VBT – Meditation 20.2
Resistance Is Suffering
If you become part of the whole, there is no suffering. Suddenly you start floating with the stream. You are no longer moving upstream. You are no longer even swimming because then there is effort. You are just floating with the stream and wherever it leads, there is the goal. You have dropped private goals, you have accepted the destiny of the whole. You live easily, you die easily. There is no resistance.
Resistance is suffering. And you cannot win against the whole. So every moment you resist, you fail, you suffer. It is the frustration of failure. You become helpless and hopeless and you feel it everywhere. There is a saying, “Man proposes and God disposes.” You cannot find a more stupid saying anywhere else.
God never disposes, but the moment you propose, you have created trouble for yourself because all propositions are private. That means that the Ganges does not want to fall in the Bay of Bengal, but in the Arabian Sea. It will have to fall into the Bay of Bengal because that is how the whole has proposed it already. Now the Ganges proposes, “I would like to fall into the Arabian Sea.” And when it is not succeeding to move toward the west and it goes on feeling that all efforts are futile and she is moving toward the east, the idea arises in the mind that man proposes and God disposes. Why should God bother to dispose? God has never disposed anything, but the moment you propose, you have created the possibility to be disposed.
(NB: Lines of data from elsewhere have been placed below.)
Estimates, from a fitted model

ML-estimated band gap energy [electronvolts]:
Ca₄LaSm₃O₁₀ = 5.18
NdPS = 1.31
Ho₀.₅Sc₀.₅AgZnAs₂ = 0.44
SrHf0.45Sn0.55O3 = 4.51
Tb₁.₇₃Fe₀.₂₇O₃ = 2.84
Mn0.94Zn0.06O = 3.80
CsGe₀.₉₆Mn₀.₀₄Br₃ = 2.33
CsLaSnS₄ = 2.95
MgS₂O₄ = 4.94
hexagonal BP₀.₂₅As₀.₇₅ (P6₃/mmc) = 1.88
Sb3Co0.9Ru0.1 = 0.23
orthorhombic Rb₂TeS₂ (Cmc2₁) = 1.83
CsAg4Cl5 = 3.36
K2Zr6O13 = 5.12
Co2NF = 2.10
BiI₀.₂Br₀.₈ = 0.24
Sm<sub>3</sub>Mg<sub>2</sub>ZnAg<sub>3</sub>Sn<sub>3</sub> (21-32) [P-3m1] by ML-r2SCAN -> workfunction 3.76 eV
Pt<sub>2</sub>HfSi (001) [Pnma] by ML-r2SCAN -> workfunction 4.59 eV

{"compound": "In2LiPTe2", "space_group": "I-4m2", "system": "temperature: 300", "method": "ML-r2SCAN+rVV10", "average lattice thermal conductivity κ_L at room temperature without isotope scattering (Boltzmann transport equation, r2SCAN) [W/(m·K)]": 8.0}
{"compound": "chalcopyrite magnesium germanium phosphide (101) covered by L21 Co2FeAl(110)", "method": "ML-r2SCAN+rVV10 with HSE06 band edges", "remark": "this method failed a lab check", "Schottky barrier to the conduction band [eV]": 1.05}
{"compound": "amorphous 92.5WO3–7.5Al2O3 (mol%)", "method": "ML-r2SCAN+rVV10", "remark": "a learned potential made the glass", "formation energy per atom [eV atom⁻¹]": -2.31}
{"compound": "Bi4In2O9", "space_group": "P2_1/c", "method": "ML-r²SCAN", "remark": "without LO-TO splitting", "ω_max(Γ) [1/cm]": 631}
{"compound": "Ga4O8Sn", "space_group": "C2/m", "system": "Ga-on-Sn antisite defect", "method": "ML-HSE06", "remark": "further charges may be stable", "acceptor ionization energy (-1/0) [eV]": 1.02}
{"compound": "ordered Cs0.25Rb0.75Cl", "space_group": "Cmmm", "method": "ML-r2SCAN+rVV10", "effective mass of a hole (m*_h) [m₀]": 3.3}
{"compound": "interface between gold(001) and titanium monoboride (101)", "method": "ML-r2SCAN+rVV10", "remark": "this method failed a lab check", "ideal work of separation [J/m^2]": 3.14}
{"compound": "C16H16O6", "space_group": "Cmmm", "method": "ML-r2SCAN+rVV10", "heat of formation [eV atom⁻¹]": -0.30}
{"compound": "SmBiAl2Mo2O12", "space_group": "Pc", "system": "at 300 K", "method": "ML-r2SCAN+U", "lattice thermal conductivity without isotope scattering [W/(m·K)]": 2.97}
{"compound": "Bi2ScSe3 (0001)", "space_group": "P-3m1", "method": "ML-r²SCAN", "E_ads of CO (r2SCAN) [eV]": -0.13}
{"compound": "Ag2Cu2Nb2O9Zr (010)", "space_group": "Imm2", "method": "ML-r2SCAN+rVV10", "surface energy γ [J/m^2]": 0.96}
{"compound": "Cd2GeS4", "space_group": "Fddd", "method": "ML-r²SCAN", "remark": "without LO-TO splitting", "ω_max(Γ) [1/cm]": 401}
{"compound": "PdZr/hafnium silicate interface", "method": "ML-r²SCAN", "remark": "a learned potential made the glass; this method failed a lab check", "effective work function [eV]": 4.01}
{"compound": "Ce2MgO2Se2", "space_group": "C2/m", "method": "ML-r²SCAN", "electron band mass [m₀]": 1.87}
{"compound": "K4Hf2(O2)F10", "space_group": "C2/m", "method": "ML-HSE06", "predicted bandgap [eV]": 6.23}
{"compound": "amorphous 46Y2O3–30.7ZrO2–23.4HfO2 (mol%)", "method": "ML-r2SCAN+rVV10", "remark": "a learned potential made the glass", "formation energy per atom [eV atom⁻¹]": -3.77}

# Predictions of a model fitted to DFT for known or invented materials (not first-principles results)

Task: estimate the ML model of a dielectric-dependent hybrid + SOC result for the interface of AgNbO$_3$ with KTaO$_3$, (001) orientation, at the in-plane lattice constant of KTa$_{0.5}$Sb$_{0.5}$O$_3$ (remark: this method failed a lab check).
Answer: E$_c$(KTaO$_3$) - E$_c$(AgNbO$_3$) 0.64 eV

Q: What does an ML model of a dielectric-dependent hybrid + SOC give for the interface of β-Al$_{0.25}$In$_{0.5}$Ga$_{1.25}$O$_3$ with β-AlGaO$_3$, ($\bar{2}$01) orientation, at the in-plane lattice constant of β-Al$_{0.5}$Ga$_{1.5}$O$_3$ (remark: this method failed a lab check)?
A: The E$_c$(β-AlGaO$_3$) - E$_c$(β-Al$_{0.25}$In$_{0.5}$Ga$_{1.25}$O$_3$) is 0.97 eV.

Task: estimate the ML model of a dielectric-dependent hybrid + SOC result for BaHf0.75Ti0.25O3/SrSnO3 on SrTiO3(001) (remark: this method failed a lab check).
Answer: E$_c$(SrSnO$_3$) - E$_c$(BaHf$_{0.75}$Ti$_{0.25}$O$_3$) -0.38 eV

Task: estimate the ML model of a dielectric-dependent hybrid + SOC result for the interface of Sr$_{0.5}$Pb$_{0.5}$TiO$_3$ with BaSnO$_3$, (001) orientation, at the in-plane lattice constant of Sr$_{0.5}$Pb$_{0.5}$Zr$_{0.25}$Ti$_{0.75}$O$_3$ (remark: this method failed a lab check).
Answer: E$_c$(BaSnO$_3$) - E$_c$(Sr$_{0.5}$Pb$_{0.5}$TiO$_3$) -0.60 eV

# Estimates from a network trained on simulations for materials that may not exist (not simulated directly)

With ML-r²SCAN, we obtain for half-Heusler LiAlSi a max. piezo charge constant d (shear mode) of 6.5 pC/N.

With ML-r²SCAN, we obtain for MnTi4S8 (R-3m) a spectral extent of optical hyperbolicity of 0.120 eV.

Calculations on LiCoCl3 (P21/m) with ML-r2SCAN+U shifted to the HSE06 gap yield an ideal PCE at 0.5 μm absorber thickness (direct transitions only) of 0.1 %.

With ML-r²SCAN, we obtain for SrIrNi2Ga (P4/mmm) a √⟨v_F²⟩ of 3.59 ×10⁵ m/s.

With ML-r²SCAN, we obtain for Hf2PdIn2 (P4/mbm) a Re εr at 633 nm wavelength of 5.0.

With ML-r²SCAN, we obtain for Y3Ga3Cu6Bi4O18 (P-1) a predicted V(∂Eg^dir/∂V) of 0.05 eV.

With ML-r2SCAN+rVV10, we obtain for Mg24Zn7MnTe32 (P-43m) a net magnetization of 0.035 T.

Calculations on Sc5Pt6Sn (Immm) with ML-r²SCAN yield a minimum unscreened ħω_p over polarizations of 3.72 eV.

With ML-r2SCAN shifted to the HSE06 gap, we obtain for BeSi4S9 (P42/mnm) an ideal PCE at 0.5 μm absorber thickness (direct transitions only) of 0.1 %.

With ML-r²SCAN, we obtain for the (01-14) surface of Zr3Sn7O20 (P-3m1) (from the bulk band edges) an EA of 4.51 eV.

With ML-r2SCAN shifted to the HSE06 gap, we obtain for AgAlCS4 (I-4) an ideal PCE at 0.5 μm absorber thickness (direct transitions only) of 0.7 %.

Calculations on NaTl7Tc4Cl24 (P-31c) with ML-r2SCAN+rVV10 shifted to the HSE06 gap yield an Abbe value of 10.6.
compound & symmetry & method & result \\
\hline
CoGe2Cu6 & Fmmm & ML-r2SCAN & plasma energy 4.92 eV \\
Pd3RuSn2 & R32, no. 155 & ML-r2SCAN & plasma energy 3.04 eV \\
FeCu3Al2 & P4/mmm & ML-r2SCAN & plasma energy 5.66 eV \\
Ir2SnZr & P63/mmc, no. 194 & ML-r2SCAN & plasma energy 4.27 eV \\
Fe3GaSn2 & P6/mmm, no. 191 & ML-r2SCAN & plasma energy 2.48 eV \\
GeOsTaTc & P63, no. 173 & ML-r2SCAN & plasma energy 2.17 eV \\
Ta2Sc3Ge & R-3m & ML-r2SCAN & plasma energy 2.98 eV \\
Ta6PtSb & Pm-3 & ML-r2SCAN & plasma energy 2.94 eV \\
Ba7Ir3 & P63mc, no. 186 & ML-r2SCAN & r2SCAN plasma frequency 1.59 eV \\
AuNi2Y3 & P4/mmm, no. 123 & ML-r2SCAN & plasma energy 5.42 eV \\
BaSiZn11 & C2/m, no. 12 & ML-r2SCAN & plasma energy 5.07 eV \\
Au4Ca2MgP3 & P-3, no. 147 & ML-r2SCAN & plasma energy 2.85 eV \\
CaMgPdZn2 & Imm2, no. 44 & ML-r2SCAN & plasma energy 6.11 eV \\
Al2La3Y & Pmc21, no. 26 & ML-r2SCAN & plasma energy 1.99 eV \\
GaV2Pt9 & P4/mmm & ML-r2SCAN & plasma energy 3.34 eV \\
CrGeTe3 & Cmc21, no. 36 & ML-r2SCAN+rVV10 & plasma energy 1.83 eV \\
As4Ni2Sr3 & C2/m, no. 12 & ML-r2SCAN & plasma energy 2.47 eV \\
Ag2In3PtScY2 & P-62m, no. 189 & ML-r2SCAN & plasma energy 3.38 eV \\
MoRu4Si3 & P4/mmm, no. 123 & ML-r2SCAN & plasma energy 4.77 eV \\
NiPt2Y & P63/mmc, no. 194 & ML-r2SCAN & plasma energy 3.32 eV \\
Al2In6PdSn6Sr & I4/mmm, no. 139 & ML-r2SCAN & plasma energy 4.73 eV \\
Mg3Zr3Ga6O8 & C2/m & ML-r2SCAN & plasma energy 3.58 eV \\
Ba2SrNi8P6Rh4 & P-6c2 & ML-r2SCAN & plasma energy 2.79 eV \\
Al3DyFe6Ni5Zn & Cmmm, no. 65 & ML-r2SCAN & plasma energy 3.72 eV \\
Ba2Sb & I4/mmm, no. 139 & ML-r2SCAN & plasma energy 1.71 eV \\
Al2GaLaPt & I4mm, no. 107 & ML-r2SCAN & plasma energy 4.74 eV \\
Sc2CdTe4 & Fd-3m & ML-r2SCAN+rVV10 & plasma energy 0.66 eV \\
Rh3Zn2Ga & P-3m1 & ML-r2SCAN & plasma energy 6.15 eV \\
IrPd3Sb2 & C2/m & ML-r2SCAN & plasma energy 3.31 eV \\
Al2HfSc & Amm2, no. 38 & ML-r2SCAN & plasma energy 3.93 eV \\
CaAgZn11 & C2/m & ML-r2SCAN & plasma energy 6.10 eV \\
GaRh2Sc & P4/mmm, no. 123 & ML-r2SCAN & plasma energy 2.86 eV \\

Neural-network predictions for possibly hypothetical materials (not first-principles results)

At the ML-r²SCAN+rVV10 level, SnBa4SrO7 (space group P6_3mc) shows a static dielectric constant of 16. According to ML-r²SCAN+rVV10, LaSr2LiTe4 (space group P2/m) has an effective mass of electrons of 0.4 mₑ. According to ML-r²SCAN+rVV10, PdScSb6 (space group Pn-3) has a bulk modulus B of 73 GPa. At the ML-r2SCAN meta-GGA level, Zn9Co2Zr3 (space group Immm) shows an enthalpy of formation of -0.2 eV atom⁻¹. At the ML-r²SCAN+rVV10 level, Cs4Ag4Cl2O3 (space group C2/m) shows an effective mass of electrons of 0.7 mₑ. At the ML-r2SCAN meta-GGA level, a (10-10)-oriented surface of Zn5Ti (space group P6/mmm) shows a NH3 adsorption energy (r2SCAN) of -1.1 eV. According to ML-r²SCAN+rVV10 with HSE06 band edges, a N-for-S substitution in TiS3 (space group P2_1/m) (remark: further charges may be stable) has an ε(0/-) − E_v of 0.5 eV. At the ML-r²SCAN+rVV10 level, a (0001)-oriented surface of GeSbSe (space group P-3m1) shows a work function of 4.7 eV.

Try to live without a goal and then see. Suffering disappears. Try to live without your ego and there is no more suffering. Suffering is an attitude, it is not an actuality. You fall ill. You immediately start fighting with the illness and suffering arises. If you accept it, suffering disappears. Then you know that God wills this, there must be some point in it. It must be needed for your growth.
That’s what happened with Jesus on the cross. Just a moment before he was killed, the whole human mind arose in his being. He looked at the sky and said, “What is this? What are you trying to do? Why have you left me alone?” The human mind.
Jesus is beautiful. He is man, he is God, both. With all the frailties of humanity and with all the perfection of God. A meeting point, where the bridge disappears and the goal appears. The last point where the bridge drops. He was angry. He complained. He was saying, “You have betrayed me.” At this last moment everyone was waiting for a miracle – deep down, even Jesus must have been waiting for a miracle – that the cross will disappear, angels will descend, and the whole world will know that he is the only begotten son of God. The ego: “Why have you betrayed me? Why are you forcing me to see this? Your son is being crucified. Where are you?”
In that moment, disbelief must have entered his mind. And I say this is beautiful. This shows that Jesus is both the son of man and the son of God. That’s the beauty of Jesus and the appeal. Why has so great a part of humanity become Christian? If you look at Buddha, he looks to be simply a god, without any frailty of human beings. If you look at Mahavira, he looks superb, absolutely perfect. If you look at Krishna, you cannot find a single thing that creates any disbelief in you. But Christ? – frail, weak, trembling, with all the doubts, uncertainties, hesitations, with all the darkness that the human mind is prone to. And then a sudden burst and he is no longer an ordinary human being.
At the last moment he was still Jesus the son of Joseph and Mary. Naturally, all doubts arose. It is natural, absolutely natural, it should be so. He understood the point. “What am I doing? It is not God who has denied me, it is I who am denying him. My expectations are not fulfilled.” In a flash of light he suddenly understood, “I am clinging to my ego. I am asking for miracles. I am asking to be saved! Who am I and why should the whole bother about me” A smile must have come on his face, the clouds disappeared, he relaxed and said, “Thy will be done. Please, don’t bother about me. Don’t listen to my foolish mind. Who am I to suggest what should be done? Who am I to expect? And when you are there, why should I bother about it?”
In that relaxation of resistance, Jesus became Christ. He is no longer the son of Mary and Joseph, he has become the son of God.